What are the weaknesses of the Combine-Iraq-Trends document?


  1. Stale Data: Violation of the "Near Real Time" Principle - the most recent data point in all of these charts is November 2006 so the trend series displayed is not as up to date (on January 10th when this data was presented) as one might wish.
  2. Overly long time frame between samples. Way too few samples. Having a total four samples, one year apart creates a trend table that is quite readable on an 8 by 11 sheet of paper. The price is dramatic loss of vital detail and can lead to seriously misleading conclusions.
  3. Data that was originally provided was Not Readily Reusable (RR). We were able to work our way around this barrier and create trend charts from the data, but it was costly in time and will serve as an impediment to further analysis of the data for most people most of the time.
  4. Missing Metrics, As we noted in an earlier post, there were many Iraq trend factors that Michael O'Hanlon considered important enough to include is his verbal testimony and in the logic of thinking through what those factors meant, but which did not appear in the attached table of 30 factors. Our view is that if a metric is important enough to mention and use for logical argument, it is imperative that the details of how that factor varies over time are provided for further review and analysis by interested parties.
  5. Quality of Metrics. As for the case of evaluating the Combine-Iraq-Trends document, all metrics, those that are in the table (and therefore charted) and those that are in the text must be evaluated against the quality criteria outlined by Anthony Cordesman as noted in:
    The Quarterly Report on “Measuring Stability and Security in Iraq:” Fact, Fallacy, and an Overall Grade of “F”How

What next steps could help things along and help us move closer to our goal of helping both ordinary citizens and decision makers gain a better understanding of the trends at work on the ground in Iraq?
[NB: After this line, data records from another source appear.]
First-principles data

Pd6Ge2Si (P-62m, #189) by AM05 => density of states within about 0.2 eV of the Fermi level 0.250 states/eV per atom
Fe2B3 (Cmcm, #63) by HSE06 => density of states within about 0.2 eV of the Fermi level 0.206 states/eV per atom, spin polarisation near the Fermi level -38.53 %, largest spin moment on one atom 3.384 μB
B19 MoRh (Pmma), +2% biaxial strain in the (100) plane, other dimensions held by vdW-DF3-opt2 => density of states within about 0.2 eV of the Fermi level 0.873 states/eV per atom, mean Fermi velocity 4.623 10⁵ m/s
Ni5Ag2Sb (I4/mmm, #139) by PBEsol+SOC => density of states within about 0.2 eV of the Fermi level 0.720 states/eV per atom
La2MnCo3P4 (P-4m2, #115) by HSE06 => density of states within about 0.2 eV of the Fermi level 0.293 states/eV per atom, shear modulus (Hill average) 88.08 GPa, Young's modulus (Hill average) 219.7 GPa, elastic constant C11 281.3 GPa, elastic constant C12 94.15 GPa, elastic constant C13 98.29 GPa
Mg2RuCu (P4/mmm, #123), (110) in-plane biaxial strain of +2% by SCAN => density of states within about 0.2 eV of the Fermi level 0.455 states/eV per atom, mean Fermi velocity 4.598 10⁵ m/s
CoCu (R-3m, #166) by PBEsol => density of states within about 0.2 eV of the Fermi level 0.988 states/eV per atom, mean Fermi velocity 3.400 10⁵ m/s, spin polarisation near the Fermi level -65.23 %, largest spin moment on one atom 1.541 μB, energy relative to the Amm2 structure 26.89 meV/atom
Be4OsGe (F-43m, #216) by r2SCAN => density of states within about 0.2 eV of the Fermi level 0.175 states/eV per atom, shear modulus (Hill average) 79.31 GPa, Young's modulus (Hill average) 208.8 GPa, elastic constant C11 401.8 GPa, elastic constant C12 82.86 GPa, elastic constant C44 47.67 GPa
NiGe3S2Te2 (R-3m, #166) by r2SCAN => density of states within about 0.2 eV of the Fermi level 0.544 states/eV per atom
Pd2NiSi4 (C2/m), +1.6% uniaxial strain along [100] by rev-vdW-DF2 => density of states within about 0.2 eV of the Fermi level 0.344 states/eV per atom
Cs3Rb3Bi2 (P3m1, #156) by vdW-DF2 => density of states within about 0.2 eV of the Fermi level 0.709 states/eV per atom
MgGa2Te4 (I422, #97), at 4 GPa by PBEsol => density of states within about 0.2 eV of the Fermi level 0.106 states/eV per atom
Mn2FePtPd2 (P4mm, #99) by r²SCAN+rVV10 (remark: not the ground state) => density of states within about 0.2 eV of the Fermi level 0.483 states/eV per atom, spin polarisation near the Fermi level -52.20 %, largest spin moment on one atom 4.106 μB
rock salt CdO, biaxially strained by +2% in the (001) plane, cell otherwise fixed by vdW-DF3-opt2 => density of states within about 0.2 eV of the Fermi level 0.248 states/eV per atom, mean Fermi velocity 2.198 10⁵ m/s, energy relative to the unstrained cell 9.080 meV/atom, mean in-plane stress, positive in tension 5.315 GPa
Zr3Ti3CN2 (P31m, #157) by BEEF-vdW => density of states within about 0.2 eV of the Fermi level 0.980 states/eV per atom, spin polarisation near the Fermi level 8.27 %, largest spin moment on one atom 0.128 μB
SbTeSe3 (P21/m, #11) by OFR2 => density of states within about 0.2 eV of the Fermi level 0.424 states/eV per atom
alpha-TiAu by vdW-DF => density of states within about 0.2 eV of the Fermi level 0.547 states/eV per atom, mean Fermi velocity 3.933 10⁵ m/s
BaTiH4 (R-3m, #166) by optB88-vdW => density of states within about 0.2 eV of the Fermi level 0.528 states/eV per atom
RuRhCo2Al4 (I4/mmm, #139) by BLYP => density of states within about 0.2 eV of the Fermi level 0.282 states/eV per atom
D1a MoNi4, -0.75% uniaxial strain parallel to [110] by LDA => density of states within about 0.2 eV of the Fermi level 1.025 states/eV per atom
Ge5Si4C (Imm2, #44) by PBEsol => density of states within about 0.2 eV of the Fermi level 0.089 states/eV per atom
Nb3C2N (Immm, #71) by LAK => density of states within about 0.2 eV of the Fermi level 0.357 states/eV per atom
Zr3ReAl3Si2 (P-62m, #189), uniaxially strained by +3% along [0001], zero transverse strain by r²SCAN+SOC => density of states within about 0.2 eV of the Fermi level 0.512 states/eV per atom
Pt (R-3m, #166) by PBEsol => density of states within about 0.2 eV of the Fermi level 1.831 states/eV per atom, mean Fermi velocity 3.523 10⁵ m/s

Answer: We've made some progress, but in many ways we have only just begun. Below, I outline some steps I am planning to take with the goal of taking this up to the next level. If you can assist in any way, I would be pleased to hear from you.

  1. Continue to harvest and grow our list of missing metrics and invisible indicators, for example by close examination of Dept of Defense quarterly report or the many writings of Anthony Cordesman on the subject.
  2. Create a single composite list of all the factors for which we do not yet have trend data or trend charts but which we think would further aid our understanding if they were to be made available.
  3. Make inquiries to the original sources to see if the raw trend data for the key factors that have been identified can be made available for further use, ideally in a readily-reusable form to begin with.